“The product still does the job, BUT.... Adafruit have apparently tried to consolidate their software. The new software has the 'I2C plate' code bundled with the GPIO based product. Very confusing. Also it has issues. Scrolling is awful. It scrolls the whole 2 lines at once. And you cannot address lines directly. I looked for the old version of the software. In that, the i2c library has gone, just missing, lost ?.
I found a version of that library pertaining to be for the beagleboneBlack (a fork of Pi version) (Tried it...It WORKS, with a few minor compatibility changes.) I now use the OLD version of Adafruit I2C Plate with the forked I2C. I have written my own code for writing individual lines, will write my own line scroll (a bit harder). I have two simple python files for these drivers, and have uninstalled all the Adafruit bloat.
Note that colours are on or off, not variable as implied in the code.”
“With just 4 wires attached to the header instead of the 26 pin GPIO (5v, gnd, SDA, SCL) - this makes a convenient separate display for my streaming radio project - connecting to those pins through the voice hat that I am using to drive the speaker in its cardboard box. I have the pi (2) in a much modified Smarti-PI (Lego) case (adapted to take the ((Google) voice) hat.)
Using python3 - the install with pip needs to be updated to pip3 - then it works.
Could do with some slightly better documentation - you mostly have to read the code - not too hard, though!
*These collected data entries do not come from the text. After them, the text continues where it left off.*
DFT results

According to r2SCAN, tetragonal CaB₅As (P4mm) has a formation energy of -0.03 eV per atom.
According to HSE06, monoclinic Na₃LuTiO₅ (sodium lutetium titanium oxide) (C2) has an energy relative to the most stable decomposition products of 35 meV/atom.
At the PBEsol level, trigonal LuYCu₂Sn₂ intermetallic (P3m1) shows a resistivity ρ at 300 K of 19.3 micro-ohm cm.
At the r2SCAN level, rhombohedral Na₃PO₃S (R3c) shows a formation energy of -2.02 eV per atom.
According to r2SCAN+rVV10, for the best-conducting or the mean polarisation, tetragonal LiBaBiTe (lithium barium bismuth telluride) (I4/mmm) has a lowest plasmon energy (best-conducting or mean polarization) of 2.13 eV.
According to HSE06, monoclinic ScTaS₄ (scandium tantalum sulfide) (P2/c) has a computed direct band gap of 1.73 eV.
According to PBEsol, LiScSi (P4/nmm) has an ω_log of 22.8 meV and a λ⟨ω²⟩ of 134 meV².
According to r2SCAN, orthorhombic BaSr₂ intermetallic (Cmcm) has a computed bandgap energy of 0.00 eV.
At the GW (G0W0 from r2SCAN) level, defect chalcopyrite CdAl₂S₄ shows a computed bandgap energy of 4.60 eV. In experiments on it, the band gap is 3.94 eV (single crystal, 85 K, transmittance and reflectance).
At the HSE06 level, hexagonal LiAlC (lithium aluminum carbide) (P6₃mc) shows a computed bandgap energy of 2.46 eV.
At the r2SCAN level, cubic GaGe₄Si₃ (P-43m) (spin polarisation off) shows a density of 4.24 g cm⁻³, a cohesive energy of 3.97 eV per atom and a D(EF) of 0.348 per eV per atom.
According to GW (G0W0 from r2SCAN), hexagonal HgAs₂O₆ (P6₃/mcm) (start: r²SCAN) has a computed bandgap energy of 3.31 eV.
At the DD-r2SCANH with spin-orbit coupling level, orthorhombic PbZrS₃ (lead zirconium sulfide) (Pnma) shows a computed bandgap energy of 1.48 eV.
According to r2SCAN+rVV10, hexagonal NaPtSb (sodium platinum antimonide) (P6₃mc) has an electric field gradient Vzz at the Sb site of 24.26 10²¹ V/m², an asymmetry parameter of the electric field gradient at the antimony site of 0.00 and a highest ¹²¹Sb NQR frequency of 95.6 MHz.
At the r2SCAN level, K2TeI2Cl4 (C2/m) shows an electronic part of the relative permittivity (εel) of 3.73.
According to r2SCAN, tetragonal Li₂Cd₂Zn intermetallic (P4/m) has a width of the spectral range with hyperbolic behavior of 0.00 eV, a metric chroma (C*) of 3, a L* of 90, a CIE a* of -1, a yellowness (b*) of -2 and a minimum plasma energy over polarizations of 6.63 eV.
According to r2SCAN, monoclinic Sr₂BiSbO₆ (P2₁/c) has a density of 6.80 g cm⁻³, an energy relative to the most stable decomposition products of 5 meV/atom and a cohesive energy of 4.78 eV per atom.
According to PBEsol, trigonal PbIn₂Zr₂S₄ (lead indium zirconium sulfide) (P-3m1) has a net spin moment of 0.00 Bohr magnetons per atom.
According to r2SCAN, orthorhombic Pa₃Ir intermetallic (Pnma) has a net spin moment of 0.00 Bohr magnetons per atom.
According to r2SCAN, trigonal TbZnSbTe (P3m1) has a formation energy of -0.95 eV per atom.
According to r2SCAN, tetragonal Na₃BaNiGe (sodium barium nickel germanide) (P4/nmm) has a computed bandgap energy of 0.00 eV.
At the r2SCAN level, CuZn3 (Pmm2) shows a density of 8.19 g cm⁻³, an energy relative to the most stable decomposition products of 15 meV/atom, a cohesive energy of 2.15 eV per atom and a D(EF) of 0.21 per eV per atom.
At the rev-vdW-DF2 level, HfGeTe (P4/nmm) shows a computed bandgap energy of 0.00 eV.
According to r2SCAN, monoclinic CsGaCr₂O₈ (cesium gallium chromium oxide) (C2/m) has a formation energy of -1.98 eV per atom.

Some of the code is for the fully wired (to GPIO) unit rather than this i2c version, so a little confusing. The (non-plate) examples mangle the voice hat - once I figured out not to use those examples it was good.”
“Hello,
The LCD was easy to assemble, just a little bit of soldering.
The instructions for assembly were easy to find and the code exaples allowed me to quickly put it in production.
It is currently used at home to display the time and date and the minutes until the next bus at the nearest bus stop.”